We have this warehouse sequence where you are trying to get up on this scaffolding, and the animals are thrashing around, crates are flying everywhere and breaking apart, there is this giant, clamoring noise, and the animals are screaming at you and trying to shake the scaffolding apart. At the same time, you are trying to knock oil barrels down to kill them, and the barrels are bouncing off their backs, and the animals are hitting the ground and scram-bling to get back up. That is just how it goes in Trespasser, and that comes for free. It comes as a result of all the work at the beginning getting the physics right.

So we should feel things we have never felt before while playing a 3D game?

Exactly! I want it to scare the hell out of you!

But will it remain consistently fun? 

I have to underscore that my goal at the beginning of the project was to make a world that was consistently real enough that it would make for a great game. I am not trying to simulate the world; nothing goes into the game that is not fun. What would be the point? I have been doing physics for computer games since 1993, and have produced a lot of really dull stuff. I have produced a lot of neat stuff as well, but the point is, if it’s not fun, and you are not enjoy-ing it, and it is not working as a game — independent of whether or not it is a perfect simula-tion — then I don’t want it. So the razor of Trespasser is, “Is this fun?”

How fundamental are the physics to this being a new experience?

The simulation engine, which includes the renderer, the physics, the sound, the triggering system, and the dinosaur AI, all stand on top of one another and produce a consistent world. If the world is consistent, and you believe in it, then, when you are attacked by a pack of Raptors, it’s going to scare you because it’s a real threat. You see the T-Rex move stuff that is immovable to you, and that’s a really big deal. If the T-Rex is chasing you, and he knocks over a mobile home to get to you, that’s incredible. You are running for your life.

How integral are the physics to the animation?

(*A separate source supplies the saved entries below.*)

# Predictions of a model fitted to DFT for materials that may not exist (not simulated directly)

[ML-r2SCAN+rVV10 with HSE06 band edges] R-3m Ba3P2O8(01-15) on C2/c Y2MoO6(100): valence band offset ΔEv (positive if lower in Y2MoO6) = -0.8 eV
[ML-r2SCAN+rVV10 with HSE06 band edges] cubic CdTe(100)/tetragonal Sr3SiO5(100) interface: valence band offset ΔEv (positive if lower in Sr3SiO5) = 1.2 eV
[ML-r2SCAN+rVV10 with HSE06 band edges] trigonal SrMg2As2(0001)/rhombohedral BiAlO3(11-20) interface: valence band offset ΔEv (positive if lower in BiAlO3) = 2.5 eV
[ML-r2SCAN+rVV10 with HSE06 band edges] cubic RbH(100)/L-Mg2NF(101) interface: valence band offset ΔEv (positive if lower in Mg2NF) = -1.1 eV
[ML-r2SCAN+rVV10 with HSE06 band edges] Pnma YCuS2(100) on Pm-3m SrSnO3(100): valence band offset ΔEv (positive if lower in SrSnO3) = 2.7 eV
[ML-r2SCAN+rVV10 with HSE06 band edges] P-4m2 InGaP2(001) [zincblende (100)] on I41/amd TiO2(112): valence band offset ΔEv (positive if lower in TiO2) = 3.1 eV
[ML-r2SCAN+rVV10 with HSE06 band edges] Pnma LaAsTe(101) on P4/mbm RbAlF4(001): valence band offset ΔEv (positive if lower in RbAlF4) = 5.2 eV
[ML-r2SCAN+rVV10 with HSE06 band edges] m-LaVO4(011)/cubic SrCl2(111) interface: valence band offset ΔEv (positive if lower in SrCl2) = -0.5 eV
Approximate values from a learned model for materials that may not exist (not calculations)

At the ML-r2SCAN+rVV10 level, Fm3̄m TiC(100) grown on Pa3̄ PtP₂(100) (remark: this method failed a lab check) shows a work of interfacial separation of 1.92 J/m^2. At the ML-r2SCAN+rVV10 level, Fm3̄m GeTe(110) grown on F4̄3m InSb(100) (remark: this method failed a lab check) shows a work of interfacial separation of 0.69 J/m^2. According to ML-r2SCAN+rVV10, I4/mmm SrO2(001) on P21/c NdS2(100) (remark: this method failed a lab check) has a work of interfacial separation of 0.51 J/m^2. According to ML-r2SCAN+rVV10, Fm3̄m Ag(111) grown on Fm3̄m LaTe(100) (remark: this method failed a lab check) has a work of interfacial separation of 1.33 J/m^2.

{"formula": "SrOsO3", "sg": "C2/m", "xc": "ML-r2SCAN+U", "electron effective mass [m0]": 3}
{"formula": "MgB50C2", "sg": "P222", "xc": "ML-DFT (r2SCAN)", "electron effective mass [m0]": 0.8}
{"formula": "Ba6YSc2Mo2WO18", "sg": "P42/mnm", "xc": "ML-r2SCAN+U", "electron effective mass [m0]": 1.2}
{"formula": "Cs2RbInBi2", "sg": "Ibam", "xc": "ML-r2SCAN+rVV10", "electron effective mass [m0]": 0.13}
{"formula": "Zn4Cd4Se4S3O", "sg": "Pca21", "xc": "ML-DFT (r2SCAN)", "electron effective mass [m0]": 0.15}
{"formula": "RaAg2Ge3O9·H2O", "sg": "Cmcm", "xc": "ML-DFT (r2SCAN)", "electron effective mass [m0]": 0.4}
{"formula": "RbFeTiO4", "sg": "P4/nmm", "xc": "ML-DFT (r2SCAN)", "electron effective mass [m0]": 11}
{"formula": "Cs4Y3BiS8", "sg": "R-3m", "xc": "ML-r2SCAN+rVV10", "electron effective mass [m0]": 0.6}
{"formula": "Ge5Te4Se", "sg": "I4/mmm", "xc": "ML-HSE06 with spin-orbit coupling where it matters, over all directions", "electron effective mass [m0]": 0.15}
{"formula": "GaAlCl4", "sg": "Pnna", "xc": "ML-r2SCAN+rVV10", "electron effective mass [m0]": 1.3}
{"formula": "Cs5CuO2S", "sg": "P1", "xc": "ML-r2SCAN+rVV10", "electron effective mass [m0]": 0.8}
{"formula": "Mn3Tl9Au3IBr17", "sg": "Cmmm", "xc": "ML-r2SCAN+rVV10", "electron effective mass [m0]": 1.0}
{"formula": "Sn5S2Br6", "sg": "C2/m", "xc": "ML-r2SCAN+rVV10", "electron effective mass [m0]": 0.5}
{"formula": "C16H18CdN12O2S2", "sg": "P-1", "xc": "ML-r2SCAN+rVV10", "electron effective mass [m0]": 8}
{"formula": "Rb6Mn2CdMo4Cl24", "sg": "Pm", "xc": "ML-r2SCAN+U+rVV10", "electron effective mass [m0]": 6}
{"formula": "Zn2SiO4", "sg": "Pnma", "xc": "ML-r2SCAN+rVV10", "electron effective mass [m0]": 0.4}
{"formula": "Cd2TeSe", "sg": "P-4m2", "xc": "ML-r2SCAN+rVV10", "electron effective mass [m0]": 0.10}
{"formula": "Sr2TiSiO6", "sg": "P212121", "xc": "ML-DFT (r2SCAN)", "electron effective mass [m0]": 4}
{"formula": "Cd2SnSiSb4", "sg": "I-4", "xc": "ML-DFT (r2SCAN)", "electron effective mass [m0]": 0.05}
{"formula": "Na5AgAs2", "sg": "P63/mmc", "xc": "ML-r2SCAN+rVV10", "electron effective mass [m0]": 0.19}
{"formula": "Sr4Mn3O10", "sg": "I4/mmm", "xc": "ML-r2SCAN+U", "electron effective mass [m0]": 0.4}
{"formula": "LiYSnO4", "sg": "Imma", "xc": "ML-DFT (r2SCAN)", "electron effective mass [m0]": 0.5}
{"formula": "K3BiSc2Se6", "sg": "C2/m", "xc": "ML-r2SCAN+rVV10", "electron effective mass [m0]": 1.6}
{"formula": "SrMoSbO6", "sg": "P-31c", "xc": "ML-DFT (r2SCAN)", "electron effective mass [m0]": 6}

C$_{15}$H$_{16}$O$_{4}$S in R3m was studied in ML-r²SCAN+rVV10, where its hole effective mass equals 10.5 m_e.
Si2SnRuO8 in P1, No. 1 was studied in ML-r²SCAN, averaged at 300 K, over all directions, where its avg. m$_{h}$* equals 7.3 m_e.
Ni2Pt3S8 in C2/m was studied in ML-r²SCAN+U, where its hole effective mass equals 1.48 m_e.
Within ML-r²SCAN+rVV10, C$_{8}$H$_{10}$N$_{2}$S$_{4}$ in P$\bar{1}$ is found to have a hole effective mass of 3.9 m_e.
C11H12Cl4InN2 in C2/c was studied in ML-r²SCAN+rVV10, where its hole effective mass equals 7.4 m_e.
NaCdAlS$_{3}$ in I$\bar{4}$ was studied in ML-r²SCAN+rVV10, where its hole effective mass equals 2.05 m_e.
C7H10F2O6 in P-1 was studied in ML-r²SCAN+rVV10, where its hole effective mass equals 12.4 m_e.
Within ML-r²SCAN+rVV10, AlAt in Cmcm is found to have a hole effective mass of 0.35 m_e.
Within ML-r²SCAN, Cu$_{3}$(TeO$_{3}$)$_{2}$F$_{2}$ in P$\bar{1}$ is found to have a hole effective mass of 9.3 m_e.
Within ML-r²SCAN, La$_{3}$AlO$_{6}$ in Cmc2$_{1}$ is found to have a hole effective mass of 3.4 m_e.
KCaB$_{5}$O$_{9}$ in P2$_{1}$/c was studied in ML-r²SCAN, where its hole effective mass equals 13.9 m_e.
K$_{2}$SnTeO$_{6}$ in I2$_{1}$2$_{1}$2$_{1}$ was studied in ML-r²SCAN+U, where its hole effective mass equals 5.8 m_e.
Within ML-r²SCAN+rVV10, V$_{2}$SO$_{8}$ in Cmm2 is found to have a hole effective mass of 2.97 m_e.
Within ML-r²SCAN, Ge(CN2)2 in Pn-3m is found to have a hole effective mass of 2.95 m_e.
Within ML-r²SCAN+rVV10, Cs$_{2}$TlPaO$_{4}$ in P2/m is found to have a hole effective mass of 0.99 m_e.
Within ML-r²SCAN+rVV10, FrK$_{2}$OsBr$_{3}$Cl$_{6}$ in C222$_{1}$ is found to have a hole effective mass of 4.3 m_e.
C$_{5}$H$_{8}$BrCuF$_{2}$NO$_{2}$ in P2$_{1}$/m was studied in ML-r²SCAN+rVV10, where its hole effective mass equals 12.1 m_e.
Within ML-r²SCAN+rVV10, C$_{2}$H$_{4}$CuSi$_{8}$O$_{2}$ in P$\bar{1}$ is found to have a hole effective mass of 1.19 m_e.
ordered Cs$_{1.2}$Rb$_{0.8}$CuP in Pm was studied in ML-r²SCAN, where its hole effective mass equals 3.4 m_e.
Within ML-r²SCAN, Li6TlTaO6 in R-3m is found to have a hole effective mass of 1.80 m_e.
KNbTeO6 in P312 was studied in ML-r²SCAN, where its hole effective mass equals 6.8 m_e.
Within ML-r²SCAN+rVV10, averaged at 300 K, PdHfS$_{2}$ in P2$_{1}$/m is found to have an avg. m$_{h}$* of 0.61 m_e.
Al$_{3}$Ga$_{3}$NiH$_{4}$Br$_{2}$N$_{2}$ in C2/c was studied in ML-r²SCAN+rVV10, where its hole effective mass equals 0.87 m_e.
B2TeO6 in P21/c was studied in ML-HSE, where its hole effective mass equals 6.3 m_e.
Estimates, from a fitted model

Columns: ML-estimated high-frequency dielectric constant; ML-estimated elastic modulus [GPa]
R-3m Li4CaP2: 6.6, 90
Rb2Te6CdGe2: 6.9, 22
Eu2CoS4: 9, 78
NF5: 1.9, 10
Pb1.83Mg0.09Nb1.91O6.39: 5.8, 100
K0.85In0.15AuSe: 5.5, 25
Cu3TeMo3O14: 4.8, 90
KTe3I13: 6.8, 15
Q: What does ML-r2SCAN with HSE06's shift give for amorphous Sb36Ge20Se24Te20 (remark: a learned potential made the glass; this method failed a lab check)?
A: The estimated optical band gap Eg from the Tauc plot is 0.53 eV.

Q: What does ML-r2SCAN give for LiScNiIn in F-43m, no. 216?
A: The bulk modulus B0 is 85 GPa.

Q: What does ML-r2SCAN+rVV10 give for SrLaAuSeS2 in P-3m1?
A: The me* is 0.40 m_e.

Q: What does ML-r2SCAN+rVV10 give for the KBr (110)/Cd (0001) interface (remark: this method failed a lab check)?
A: The ideal work of separation is 0.31 J/m^2.

Q: What does ML-r2SCAN give for a neutral nitrogen vacancy in LaIrBN in P4/nmm, no. 129 (N-rich)?
A: The ΔEf is 2.92 eV.

Task: estimate the ML-r2SCAN result for Ca2Pd3Si5 in Ibam, no. 72.
Answer: enthalpy of formation -0.69 eV/atom

Q: What does ML-r2SCAN give for amorphous SiO2/HfO2 with an oxide layer of 75% Ce and 25% C (remark: a learned potential made the glass; this method failed a lab check; the HfO2 is largely crystalline)?
A: The Vt shift is -0.554 V.

Task: estimate the ML-r2SCAN result for VCo3Ni4 in I4/mmm, no. 139.
Answer: estimated band gap 0.00 eV

Q: What does ML-r2SCAN and r2SCAN+rVV10 give for Ca2Al2Te2S3 in P-3m1?
A: The static εr is 8.8.

Q: What does ML-r2SCAN+rVV10 give for the Na3Ho2CuTe3S2(11-1) surface in P-1, no. 2 (from the bulk band edges) (remark: 4f levels left out)?
A: The E_vac − E_VBM is 4.48 eV.

Q: What does ML-r2SCAN give for Si3Hf deposited on a-Al2O3 (remark: a learned potential made the glass; this method failed a lab check)?
A: The effective work function is 4.06 eV.

Q: What does ML-r2SCAN give for Na6Ga3Al3Te4O24 in I-43d, no. 220?
A: The modulus of rigidity is 63 GPa.

Task: estimate the ML-r2SCAN+rVV10 with HSE06 band edges result for the Hf-ended SrHfO3 (101)/AgMg (110) interface.
Answer: Ec − EF at the interface 1.94 eV

Task: estimate the ML-r2SCAN result for AgV deposited on a-HfO2 (remark: a learned potential made the glass; this method failed a lab check).
Answer: effective work function 3.84 eV

Q: What does ML-HSE06 give for Mn6CrGa13FeO33 in P-1, no. 2?
A: The estimated band gap is 2.25 eV.

Q: What does ML-r2SCAN+rVV10 give for a neutral B vacancy in HBO in Immm (B-rich)?
A: The ΔEf is 5.64 eV.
Estimates, from a fitted model

For each compound: ML-estimated volume per atom [Å³]; ML-estimated linear thermal expansion coefficient [10⁻⁶/K]; ML-estimated heat of formation [eV/atom]; ML-estimated Young modulus [GPa]
B20Cl4GaLi16O8Se8 is 14.42 17.6 -1.25 62
Dy2W3H2S2O17 is 12.58 11.5 -2.22 77
Cu0.85Co0.15OHCl is 13.17 15.4 -0.95 45.1
Na2Ho2B2WO10 is 11.82 10.2 -2.89 112
CsSm2Ag3Bi2Se8 is 27.5 15.1 -0.95 51
BaBi2C2O8 is 13.87 18.0 -1.81 75
Na5WAsO7 is 13.05 24.3 -2.05 70
Rb4BaTi2O7 (P-1) is 19.50 19.3 -2.71 51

Properties predicted by machine learning.

Within ML-r2SCAN meta-GGA, non-crystalline scandium boron oxynitride (B/(Sc+B) = 0.22, N/(N+O) = 0.5) (remark: a learned potential made the glass) is found to have a static dielectric constant of 20.

a-LaSiCaON (27.9 at.% La, 8.3 at.% Si, 7.4 at.% Ca, 37.2 at.% O and 19.2 at.% N) was studied in ML-r2SCAN meta-GGA (remark: a learned potential made the glass), where its static dielectric constant equals 23.

amorphous tin tungsten oxide (Sn0.55W0.45O2.45) was studied in ML-r2SCAN meta-GGA (remark: a learned potential made the glass), where its static dielectric constant equals 12.

amorphous silicon yttrium aluminum oxide (Si0.53Y0.27Al0.2O1.765) was studied in ML-r2SCAN meta-GGA (remark: a learned potential made the glass), where its static dielectric constant equals 8.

Estimates, from a fitted model

For each compound: ML-estimated thermal conductivity κ [W/(m K)]; ML-estimated formation enthalpy [eV atom⁻¹]
CeCr<sub>4</sub>P<sub>12</sub> 6.2, -0.56
TaNaMoO5 3.4, -2.54
Zn0.999La0.001F2.001 7.2, -2.65
LaBeSnAs3 2.5, -0.67
NaNdTi<sub>3</sub>O<sub>8</sub> 1.6, -3.29
Cs<sub>4</sub>GeTe<sub>4</sub> 0.51, -1.00
SrYMg<sub>2</sub>Sb<sub>3</sub> 2.0, -0.92
LaAsS<sub>2</sub>O 1.5, -1.85
CoInZr 5.8, -0.40
Tb(InSe<sub>2</sub>)<sub>3</sub> 0.69, -1.01
ZrSi<sub>3</sub>P<sub>4</sub> 17, -0.54
Si2Ru 17, -0.50
LiBiTe<sub>2</sub> 0.70, -0.54
Cs3Tb2I6Cl3 0.40, -1.99
Cs2Cu5Ge2S8 0.9, -0.68
Fe<sub>3</sub>S<sub>2</sub> 3.6, -0.42
Hf3Ni3Al4 16, -0.63
PbSiO<sub>4</sub> 7.3, -1.94
Ho<sub>3</sub>AlCoO<sub>7</sub> 2.4, -3.37
Er<sub>2</sub>Pb<sub>2</sub>Ge<sub>2</sub>As<sub>4</sub>O<sub>19</sub> 2.0, -2.04
Al0.85B0.15N 10, -1.53
SiAg<sub>3</sub>P<sub>7</sub> 1.6, -0.13
K3Bi2Br6Cl3 0.32, -1.38
MnSm<sub>2</sub>Te<sub>5</sub>Zn 0.9, -1.13
MgBiSO [P4/nmm] 5.1, -1.49
KSb<sub>0.2</sub>As<sub>0.8</sub>S<sub>2</sub> 1.0, -0.75
Al<sub>5</sub>Ga<sub>3</sub>La<sub>2</sub>O<sub>18</sub>Yb<sub>2</sub> 4.2, -3.31
Bi<sub>1.96</sub>Sb<sub>0.04</sub>Se<sub>3</sub> 1.0, -0.28
NbCo<sub>2</sub>Ge [Fm-3m] 16, -0.39
Cs2Rb2GeF8 0.57, -2.98
Cu<sub>2</sub>F<sub>11</sub>Na<sub>7</sub> 2.7, -2.66
Ge3Bi4Te12 0.75, -0.19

Learned estimates of DFT results for materials that may not exist:

When MgGeO3 (11-20) [R3c] (from the bulk band edges) is calculated with ML-r²SCAN, the ionisation energy is 8.5 eV. When CdSnAsP (0 0 1) [C2] (from the bulk band edges) is calculated with ML-HSE, the ionisation energy is 5.0 eV. We ran ML-r2SCAN+U on Lu2Ge2O7 (2 1 0) [Fd-3m] (from the bulk band edges) and found that its ionisation energy is 6.9 eV. When CaGa4O7 (1 0 0) [C2/c] (from the bulk band edges) is calculated with ML-r²SCAN, the ionisation energy is 7.0 eV.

- tetragonal Ba<sub>4</sub>Sb<sub>2</sub>O(001)/tetragonal XeIF<sub>7</sub>(001): ML-r²SCAN+rVV10 with HSE06 band edges ΔE<sub>v</sub> (Ba<sub>4</sub>Sb<sub>2</sub>O relative to XeIF<sub>7</sub>) 3.5 eV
Estimates from a network trained on simulations for real and hypothetical materials

ML-r2SCAN meta-GGA run on Y2Pt5Cu2Sb (#127) finished: maximum plasma frequency = 4.3 eV
ML-r2SCAN+rVV10 run on Bi4Sb3Pb2 (R-3m) finished: maximum plasma frequency = 3.8 eV
ML-r2SCAN meta-GGA run on La2HfN3 (#164) finished: maximum plasma frequency = 4.3 eV
ML-r2SCAN+rVV10 run on La6Y2CoNi3Ge16 (#143) finished: maximum plasma frequency = 3.1 eV
ML-r2SCAN meta-GGA run on CoY2Si2 (#139) finished: maximum plasma frequency = 2.7 eV
ML-r2SCAN meta-GGA run on EuPtAs2 (Cmcm) finished: maximum plasma frequency = 4.4 eV
ML-r2SCAN meta-GGA run on La6GdDy2Sc3Ta4C4 (#123) finished: maximum plasma frequency = 2.8 eV
ML-r2SCAN meta-GGA run on V2RhPt (P4/mmm) finished: maximum plasma frequency = 5.8 eV
ML-r2SCAN meta-GGA run on La2Y4RhAu (#111) finished: maximum plasma frequency = 2.5 eV
ML-r2SCAN meta-GGA run on MoVCP (#186) finished: maximum plasma frequency = 4.2 eV
ML-r2SCAN+rVV10 run on BaPr3Cu4 (R-3m) finished: maximum plasma frequency = 4.1 eV
ML-r2SCAN meta-GGA run on Ta2NiB2 (#13) finished: maximum plasma frequency = 3.7 eV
Machine-learning estimates for materials that may not exist (not first-principles results):

When Ni23Se4Si6 (C222) is calculated with ML-r2SCAN+rVV10, the E_form is -0.40 eV atom⁻¹. When Au2BaRa7Te2 (P3m1) is calculated with ML-r2SCAN+rVV10, the compression modulus is 13.9 GPa. We ran ML-HSE06 + SOC on the junction between InGaP (In fraction 0.75) and InPSb (Sb fraction 0.1875), pseudomorphic on GaAs(001) (remark: this method failed a lab check) and found that its barrier height for holes going from In0.75Ga0.25P to InP0.8125Sb0.1875 is -0.64 eV. We ran ML-DFT-r2SCAN on Ba2CaI2O2 (I4/mmm) and found that its clamped-ion dielectric permittivity ε(∞) is 3.89. We ran ML-r2SCAN+U on the (102) surface of BaLaFeMoO6 (Amm2) (from the bulk band edges) and found that its ionization energy is 3.90 eV. When Au4MgPd3 (C222) is calculated with ML-DFT-PBEsol, the shear modulus μ is 45.9 GPa. We ran ML-r2SCAN+rVV10 on a magnesium oxide (100)/Y3TaO7(010) junction (remark: this method failed a lab check) and found that its ideal work of separation (W_sep) is 0.88 J/m^2. We ran ML-DFT-r2SCAN on Fe and Zn on each other's sites in Fe2Ag3Zn (P4/mmm) (charge: 0) and found that its formation energy of a close antisite pair is 0.06 eV.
A fitted model's guesses for known or invented materials (not first-principles results).

When Rb<sub>3</sub>S<sub>2</sub>Se (Pbam) is calculated with ML-r2SCAN+rVV10 (remark: without LO-TO splitting), the highest optical phonon frequency at Γ is 428 cm^-1.
We ran ML-r2SCAN on Bi<sub>3</sub>Nb<sub>3</sub>O<sub>24</sub>Sn<sub>2</sub>VZr<sub>3</sub> (P1) (remark: without LO-TO splitting) and found that its highest optical phonon frequency at Γ is 846 cm^-1.
When Ge<sub>26</sub>Ni<sub>9</sub>Sc<sub>22</sub>Y<sub>6</sub> (Amm2) is calculated with ML-r2SCAN (remark: without LO-TO splitting), the highest optical phonon frequency at Γ is 298 cm^-1.
We ran ML-r2SCAN on Ba2CaCuBF12 (P2/m) (remark: without LO-TO splitting) and found that its highest optical phonon frequency at Γ is 1008 cm^-1.
When In2SiO5 (P-1) is calculated with ML-r2SCAN (remark: without LO-TO splitting), the highest optical phonon frequency at Γ is 963 cm^-1.
When FeO<sub>6</sub>TeY (P-31c) is calculated with ML-r2SCAN+U (remark: without LO-TO splitting), the highest optical phonon frequency at Γ is 735 cm^-1.
We ran ML-r2SCAN+rVV10 on Bi<sub>5</sub>Cu<sub>3</sub>Li<sub>2</sub>S<sub>10</sub> (P-1) (remark: without LO-TO splitting) and found that its highest optical phonon frequency at Γ is 350 cm^-1.
When C<sub>6</sub>H<sub>12</sub>MgO<sub>14</sub>As<sub>2</sub> (P-1) is calculated with ML-r2SCAN+rVV10 (remark: without LO-TO splitting), the highest optical phonon frequency at Γ is 3677 cm^-1.
When CdOSbY (I-42m) is calculated with ML-r2SCAN (remark: without LO-TO splitting), the highest optical phonon frequency at Γ is 424 cm^-1.
We ran ML-r2SCAN+rVV10 on NbO<sub>5</sub>Ta (C2) (remark: without LO-TO splitting) and found that its highest optical phonon frequency at Γ is 920 cm^-1.
When AsF<sub>2</sub>Rb<sub>5</sub>S<sub>4</sub> (C2) is calculated with ML-r2SCAN+rVV10 (remark: without LO-TO splitting), the highest optical phonon frequency at Γ is 477 cm^-1.
We ran ML-r2SCAN+rVV10 on SnSc2Se4 (R3m) (remark: without LO-TO splitting) and found that its highest optical phonon frequency at Γ is 274 cm^-1.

Predictions of a model fitted to DFT for real and hypothetical materials (not first-principles results).

an ML model of a dielectric-dependent hybrid with spin–orbit coupling run on interface of PbTiO3 with BiAl0.5Ga0.5O3, coherently strained to (001)-oriented LaAlO3 (remark: this method failed a lab check) finished: hole barrier from the first layer into the second = 0.38 eV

| formula | symmetry | theory | refractive index at long wavelengths |
|---|---|---|---|
| orthorhombic Be₃Cs₂GeP₄ | #21 | ML-r2SCAN+rVV10 shifted to the HSE06 gap | 2.69 |
| rhombohedral Au₃GaF₁₂ | #167 | ML-r2SCAN shifted to the HSE06 gap | 1.69 |
| hexagonal AuNaK₄P₂ | #194 | ML-r2SCAN shifted to the HSE06 gap | 2.44 |
| rhombohedral Tb(HCO₂)₃ | #160 | ML-r2SCAN shifted to the HSE06 gap | 1.71 |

The animation is all physics-based, so the animals can handle any situation on any terrain. There is a skeleton underneath, and there are muscles stretched between the bones, and the muscles fire according to a locomotion AI. That makes them walk, run, jump, turn, bal-ance, and do all kinds of things. Also, the joints define various skin frames that are used to wrap the bump map’s surface over the dinosaur. The AI system gives high-level commands to the skeleton, and that’s how the game works. The AI system will say, “Bellow!” or, “Bite here!” or, “I need to put you over here with your head looking in this direction,” and the phys-ics says, “All right!” and does its best. If it tells a dinosaur to put its head inside a tree, the animal will run up to the tree and break its neck against the trunk.

What are some of the things we can expect to see the dinosaurs doing, or what kind of behavior is being fused into the dinosaurs?

That’s a very good question. [Pauses] The point is not to beat you at chess, or to have the best path finding so players will say, “Look! The creature found his way around that crate.” After all, dinosaurs are kind of stupid, although Raptors are reasonably smart. The goal of our AI engine is to make believable animals that look as though they are hanging out in their environment, and you are trespassing. The animals are just going about their lives! They have lots of behaviors like eating, drinking, stalking, and things they are going to be doing to you and the other dinosaurs. You are only going to get in trouble if you can’t find your way around them.

So most of the puzzles involve finding clever ways around danger?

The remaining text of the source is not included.